* **ACTIVITIES**
1. Using the article on the Charlottesville statue removals, answer each question:
(a) On what day of the week will the statues be removed?
(b) In which two parks will public viewing areas be set up?
(c) How many of the city manager's responses came from out of state?
2. Say whether each statement agrees with the article on the Charlottesville statue removals, answering yes or no and quoting the words that decide it:
(a) The stone bases will be taken away on Saturday along with the statues.
(b) The city council passed its resolution on June 7.
(c) The Virginia Supreme Court overturned a lower court ruling in April.

* **PASSAGE**
- - - - -
The city will remove statues of Confederate Gens. Robert E. Lee and Thomas J. “Stonewall” Jackson on Saturday.
The removal comes more than five years after the first effort to remove the Lee statue. A year later, the monument became a gathering point for white supremacists who decried the proposal at the “Unite the Right” rally in August 2017, which led to rioting and left one woman dead.
Only the statues themselves will be removed Saturday; the stone bases will be left in place temporarily and removed at a later date.
Designated public viewing areas for the removals will be set up in Market Street Park and Court Square Park, where the statues are located, officials said in a news release.
Preparations commenced Friday around Market Street Park with officials setting up protective fencing and posting notices in the area.
The removal comes following a resolution passed by the Charlottesville City Council on June 7, which authorized the city manager to remove the statues for placement in storage.
Lawsuits by the statues’ supporters were filed and halted the removals since the original city council vote in 2017 to remove them. However, in April the Virginia Supreme Court overturned a lower court ruling that contended state law protected the monuments.
The city council has the sole authority to determine the final disposition of the statues, officials said in the news release.
Both statues will be stored in a secure location on city property until a final decision on their fate is made.
The city has solicited museums, government branches and the military to see if they have interest in the statues. So far, the Charlottesville city manager has received 10 responses — six from out of state and four from in state and they’re all under review.
- - - - -
* **DATA SECTION**
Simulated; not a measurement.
{"formula": "PdTe2Se", "space_group": "P-1", "property": "relaxed structure and formation energy", "method": {"name": "r²SCAN+rVV10", "program": "dft"}, "notes": ["The values with spin–orbit coupling rest on a further run, with no atom moved. All the others leave it out.", "The hull is built from a list of measured and predicted phases of these elements, in the same method. Most of those were relaxed by a learned potential and then loosely by DFT, which in a few left the potential's cell as it was.", "In our tests the cohesive energies of 22 transition metals missed by 0.4 eV per atom on average, and a compound carries its elements' errors in proportion.", "The states at the Fermi level are averaged over about 0.1 eV.", "A label such as Pd1 counts that element's sites, in the structure's order.", "The formation energy is relative to fcc Pd (ferromagnetic in r²SCAN+rVV10, unlike the real metal; the moments lower that metal by about 10 meV per Pd atom), trigonal Te and trigonal Se.", "Our list of phases has no other structure of this formula, so none was compared."], "structure": {"cell": {"a": 4.088, "b": 6.932, "c": 7.974, "alpha": 101.88, "beta": 92.6, "gamma": 92.51}, "sites": [["Pd", "1a", 0, 0, 0], ["Pd", "1e", 0.5, 0.5, 0], ["Te", "2i", 0.0037, 0.3711, 0.1722], ["Te", "2i", 0.4587, 0.129, 0.8175], ["Se", "2i", 0.0934, 0.168, 0.5386]], "relaxed_in": "r²SCAN+rVV10", "before_relaxation": {"source": "a calculated one from the Alexandria database", "space_group": "P-1", "cell": {"a": 4.225, "b": 6.893, "c": 7.959, "alpha": 96.55, "beta": 95.8, "gamma": 91.73}, "sites": [["Pd", "1a", 0, 0, 0], ["Pd", "1e", 0.5, 0.5, 0], ["Te", "2i", 0.0224, 0.3578, 0.17], ["Te", "2i", 0.4494, 0.141, 0.8238], ["Se", "2i", 0.0204, 0.1726, 0.5273]]}}, "values": {"formation_energy_eV_per_atom": -0.159, "energy_above_hull_meV_per_atom": 104, "cohesive_energy_eV_per_atom": 3.2, "band_gap_eV": 0.0, "states_at_fermi_level_per_eV_per_atom": 0.31, "unenhanced_sommerfeld_coefficient_mJ_per_K2_per_mol_of_atoms": 0.73, "density_g_per_cm3": 6.63, "volume_Å3_per_atom": 27.57, "magnetic_order": "none", "formation_energy_with_spin_orbit_eV_per_atom": -0.157, "band_gap_with_spin_orbit_eV": 0.0, "states_at_fermi_level_with_spin_orbit_per_eV_per_atom": 0.32, "dimensions_of_bonding": 3, "is_polar": false, "nearest_neighbours_Å": {"Se–Se": 2.37, "Pd–Te": 2.65}, "neighbours": {"Pd1": "6 Te (2 at 2.65, 2 at 2.66 and 2 at 2.87 Å) [PdTe₆ octahedron, angles 81 to 99°]", "Pd2": "6 Te (2 at 2.68, 2 at 2.71 and 2 at 2.72 Å) [PdTe₆ octahedron, angles 82 to 98°]", "Te1": "3 Pd (1 at 2.65, 1 at 2.71 and 1 at 2.72 Å)", "Te2": "3 Pd (1 at 2.66, 1 at 2.68 and 1 at 2.87 Å) and 1 Se at 2.69 Å", "Se": "1 Se at 2.37 Å and 1 Te at 2.69 Å (Se–Se–Te 95°)"}, "shortest_distances_of_other_pairs_Å": {"Pd–Pd": 3.95}, "lowest_mixture_of_other_formulas": [{"formula": "PdTe2", "space_group": "P-3m1", "share_of_atoms": 0.5, "formation_energy_eV_per_atom": -0.349, "structure_is_from": "the Materials Project"}, {"formula": "TeSe2", "space_group": "C2", "share_of_atoms": 0.25, "formation_energy_eV_per_atom": -0.014, "structure_is_from": "the Materials Project"}, {"formula": "PdTeSe", "space_group": "P3m1", "share_of_atoms": 0.25, "formation_energy_eV_per_atom": -0.34, "structure_is_from": "the Materials Project"}], "energy_above_that_mixture_meV_per_atom": 104}, "notes_on_the_results": {"notes": ["DFT reaches this structure both by itself and after a learned potential has taken the relaxation's first steps. No distortion of lower symmetry was looked for, except any that an order of spins or orbitals brings, so the crystal may be unstable against one.", "No lower state came from starting with parallel spins."], "on_the_method": {"known_error": "On compounds with a large volume per atom in our tests, it missed measured formation enthalpies by 0.06 eV per atom and volumes by 1.7% on average. Its competing phases and elements may have used any of our builds. Put on one zero, their energies agreed within 0.13 meV per atom in nine of ten, but about one magnetic run in fifty ended in another state."}}, "run_times": {"relaxation_and_ground_state": ["The learned potential PET-MAD, first guess at the structure, which DFT may not use (8 atoms): 13 s on 4 vCPUs (Intel Xeon).", "r²SCAN+rVV10 single point, 2 runs (8 atoms, 48 k-points, spin-polarised): 16 to 18 s each on 4 vCPUs (AMD EPYC).", "r²SCAN+rVV10 single point, 4 runs (8 atoms): from 7 s (160 k-points, light settings) to 21 s (420 k-points) on 16 vCPUs (AMD EPYC), summing to 51 s.", "r²SCAN+rVV10 relaxation, 3 runs (8 atoms): from 12 s (72 k-points, 8 steps) to 31 s (180 k-points, 9 steps) on 16 vCPUs (AMD EPYC), summing to 72 s.", "r²SCAN+rVV10 single point with band energies (8 atoms, 240 k-points, bands at 553 k-points): 18 s on 16 vCPUs (AMD EPYC).", "r²SCAN+rVV10 single point with density of states (8 atoms, 96 k-points, 768-point k-mesh for the density of states): 17 s on 16 vCPUs (AMD EPYC).", "r²SCAN+rVV10+SOC single point with density of states (8 atoms, 96 k-points, 768-point k-mesh for the density of states): 63 s on 16 vCPUs (AMD EPYC).", "Together these used 62 vCPU-minutes."]}}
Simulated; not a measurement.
{"formula": "Tl2Sn2S3", "space_group": "C2/c", "property": "orbital make-up of the electronic states", "method": {"name": "r²SCAN+rVV10, with Löwdin's projections of the states", "program": "our DFT code", "known_error": "In our tests on 61 crystals, our DFT code and VASP agreed within 0.05 eV on a centre and 1 point on a share nine times in ten, but another choice of orbitals often changes a share by 10 to 60% of itself, and typically moves a centre by 0.1 eV, or by 0.3 for an early metal's d and 0.7 for a metal's p."}, "notes": ["Our DFT code projects the states on free atoms' orbitals, made orthogonal by Löwdin's method, and our own script averages over energy, so counts and shares are approximate.", "A shell's centre is the mean energy of the middle 80% of its filled states, over all its element's atoms, and its marks are the means around their 10% and 90% points. Its count includes its share of the bonds, so a formally empty shell has one too.", "Energies are from the valence-band top, and states are counted down to −17 eV. A shell may have gaps between its marks, so its centre is a mean and needn't be a level. Weight in a distant band can pull a mark far out, and the centre too.", "The shares of the highest filled and the lowest empty state are means over any states that are degenerate with them. Those within 0.3 eV can differ, since a flatter band nearby can outweigh that state.", "The rest of the states lies in shells that aren't named, such as most elements' outer s, or in no orbital, as between the atoms.", "These states are calculated without spin–orbit coupling, which would split Sn 5p and Tl 6p.", "The remaining notes are on the crystal's structure and ground state.", "Without spin–orbit coupling, a narrow gap in r²SCAN+rVV10 of a compound of Sb, Te, Hg or Tl can be too wide as well as too narrow."], "structure": {"cell": {"a": 14.218, "b": 7.952, "c": 7.044, "beta": 106.02}, "sites": [["Tl", "8f", 0.1181, 0.1061, 0.015], ["Sn", "8f", 0.1202, 0.369, 0.4569], ["S", "4e", 0, 0.5877, 0.25], ["S", "8f", 0.2262, 0.4186, 0.1874]], "relaxed_in": "r²SCAN+rVV10", "starting_structure": "a calculated one from the Materials Project"}, "values": {"filled_shells": {"Tl 6s": {"electrons_per_atom": 1.8, "centre_eV": -4.59, "lower_mark_eV": -6.7, "upper_mark_eV": -1.1}, "Tl 6p": {"electrons_per_atom": 1.1, "centre_eV": null, "lower_mark_eV": null, "upper_mark_eV": -1.0}, "Sn 5s": {"electrons_per_atom": 1.7, "centre_eV": -5.57, "lower_mark_eV": -9.7, "upper_mark_eV": -0.8}, "Sn 5p": {"electrons_per_atom": 1.8, "centre_eV": null, "lower_mark_eV": null, "upper_mark_eV": -0.8}, "S 3p": {"electrons_per_atom": 4.6, "centre_eV": -2.69, "lower_mark_eV": -6.1, "upper_mark_eV": -0.8}}, "shares_within_0.3_eV_of_the_valence_band_top_percent": {"S 3p": 52, "Sn 5s": 15, "Sn 5p": 14, "Tl 6s": 10, "Tl 6p": 5, "the rest": 3}, "shares_within_0.3_eV_of_the_conduction_band_bottom_percent": {"Tl 6p": 44, "Sn 5p": 20, "S 3p": 12, "Sn 5s": 8, "Tl 6s": 1, "the rest": 15}, "shares_of_the_highest_filled_state_percent": {"S 3p": 60, "Sn 5s": 13, "Tl 6s": 12, "Sn 5p": 9, "Tl 6p": 4, "the rest": 2}, "shares_of_the_lowest_empty_state_percent": {"Tl 6p": 40, "Sn 5p": 22, "S 3p": 13, "Sn 5s": 8, "Tl 6s": 1, "the rest": 15}}, "ground_state": {"method": "r²SCAN+rVV10", "program": "our DFT code", "energy_above_hull_meV_per_atom": 0, "magnetic_order": "none"}, "notes_on_the_results": {"notes": ["Part of Tl 6p lies far down, among the s bands, which pull its lower mark down to −12.8 eV, and can pull its centre too, which comes out at −4.18 eV, so neither is given as a value.", "Part of Sn 5p lies far down, among the s bands, which pull its lower mark down to −12.4 eV, and can pull its centre too, which comes out at −3.87 eV, so neither is given as a value."]}, "run_times": {"this_property": ["Our DFT code, r²SCAN+rVV10 single point with density of states (14 atoms, 5×5×5 k-mesh, 8×8×8 k-mesh for the density of states): 45 s on 16 vCPUs (AMD EPYC)."]}}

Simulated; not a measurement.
{"formula": "Y2UPuO8", "space_group": "Pmmm", "property": "effective masses", "method": {"name": "r²SCAN without spin–orbit coupling or phonons, as the bare bands' conductivity masses, averaged over each edge's carriers at 300 K", "program": "The DFT code and BoltzTraP2 26.3.1"}, "notes": ["A carrier's mass is the harmonic mean over directions.", "The distance to the next band is the least at one k-point, among the states within 0.1 eV of the edge.", "A density-of-states mass is that of one band with both spins which would hold as many carriers.", "The moments are held in their order, which a real crystal may have lost at 300 K. Another order, even of nearly the same energy, can halve or double a heavy mass.", "Values are capped at 50 mₑ. A heavier mass is only rough, and the interpolation's noise can make it far too light.", "In reality an actinide's 5f bands are much changed by spin–orbit coupling and by correlation, which are left out, so the figures for any edge that is made of them are only a rough guide.", "Coordinates of k are in the reciprocal axes of the conventional cell.", "The remaining notes are on the crystal's structure and ground state.", "A partly filled 5f shell has several states in r²SCAN, and a calculation can end in one that is up to 0.1 eV per atom above the lowest, with another gap and another ranking of the magnetic orders.", "r²SCAN puts the filled 5f levels of plutonium too high and the empty ones too low, so the real gap may be much wider than r²SCAN's, as it was by 1.5 to 2 eV in our tests of three dioxides.", "With spin–orbit coupling a gap in r²SCAN is usually too narrow, so it needn't be nearer the real one than the gap without.", "r²SCAN can choose the wrong magnetic order, or give one to a crystal that really has none."], "caution": "Some of these results are doubtful; see the notes after them.", "values": {"electron_mass_mₑ": 3.5, "electron_masses_by_direction_mₑ": {"along a": 1.2, "along b": 24, "along c": "over 50"}, "electron_density_of_states_mass_mₑ": 5.5, "effective_density_of_conduction_states_at_300_K_per_cm3": 3.2e+20, "conduction_bottom_at": "zone-boundary point k = (0.5, 0, 0)", "distance_to_the_next_conduction_band_of_its_spin_eV": 0.0, "distance_to_the_conduction_bottom_of_the_other_spin_eV": 0.06, "hole_mass_mₑ": 7.4, "hole_masses_by_direction_mₑ": {"along a": 3.6, "along c": 10, "along b": 31}, "hole_density_of_states_mass_mₑ": 6.0, "effective_density_of_valence_states_at_300_K_per_cm3": 3.6e+20, "valence_top_at": "zone-boundary point k = (0.5, 0.5, 0)", "distance_to_the_next_valence_band_of_its_spin_eV": 0.01, "distance_to_the_valence_top_of_the_other_spin_eV": 0.98}, "structure": {"cell": {"a": 3.784, "b": 5.337, "c": 7.503}, "sites": [["Y", "2q", 0, 0, 0.2513], ["U", "1f", 0.5, 0.5, 0], ["Pu", "1h", 0.5, 0.5, 0.5], ["O", "2m", 0, 0.2678, 0], ["O", "2n", 0, 0.2539, 0.5], ["O", "4v", 0.5, 0.2613, 0.2334]], "relaxed_in": "r²SCAN", "starting_structure": "a calculated one from the Alexandria database"}, "ground_state": {"method": "r²SCAN", "program": "dft", "energy_above_hull_meV_per_atom": 11, "magnetic_order": "ferromagnetic", "kind_of_order_is_decided_in_this_method": false}, "notes_on_the_results": {"notes": ["Spin–orbit coupling, which is left out, takes much of r²SCAN's gap, so the real masses may be far from these, and even several times lighter.", "Electrons, whose edge lies at the zone-boundary point k = (0.5, 0, 0): 1.25 mₑ along a, 23.9 along b and over 140 along c, with a harmonic mean of 3.53. Their density-of-states mass, that of one band with both spins which would hold as many carriers as all their valleys do, is 5.50 mₑ. At the edge's own wavevector, the next band of its spin lies 0.40 eV higher. Among the states within 0.1 eV of the edge, that vertical distance falls to zero. The other spin's edge lies about 0.06 eV higher.", "HSE06 puts the valence top at zone-boundary point k = (0, 0.5, 0), so the holes' masses may differ from these.", "The gap of these bands, 0.71 eV, is well under HSE06's, 2.39, so their edges may be other states than the real ones, or have other shapes.", "The remaining notes are on the crystal's structure and ground state.", "The crystal's relaxation began in space group P2/m with 12 atoms in the primitive cell, and ended within 0.03 Å of the higher symmetry of space group Pmmm.", "The ground state's moments on plutonium are the spins alone, without the orbital moments that spin–orbit coupling brings. The real moments on plutonium, and their order, may be quite different, or they may vanish.", "The magnetic order is undecided, since the lowest states are too close to rank with confidence."], "on_the_method": {"known_error": "We have no test on magnets or on bands as narrow as its electrons' and holes', whose masses depend strongly on the functional, and whose real carriers often hop as small polarons."}}, "run_times": {"this_property": ["r²SCAN single point with band energies, 5 runs (12 atoms, 240 k-points, spin-polarised): from 36 s (bands at 69 k-points) to 59 s (bands at 320 k-points) on 16 vCPUs (Intel Xeon), summing to 3.9 min.", "BoltzTraP2, band interpolation and Boltzmann transport (12 atoms, 8 bands, 559 irreducible k-points): 8 s on 4 vCPUs (Intel Xeon).", "Together these used 63 vCPU-minutes."]}}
- - - - -
* **ANSWERS TO THE PROBLEMS**
1.
(a) Saturday
(b) Market Street Park and Court Square Park
(c) Six

2.
(a) No: "the stone bases will be left in place temporarily and removed at a later date."
(b) Yes: "a resolution passed by the Charlottesville City Council on June 7"
(c) Yes: "in April the Virginia Supreme Court overturned a lower court ruling"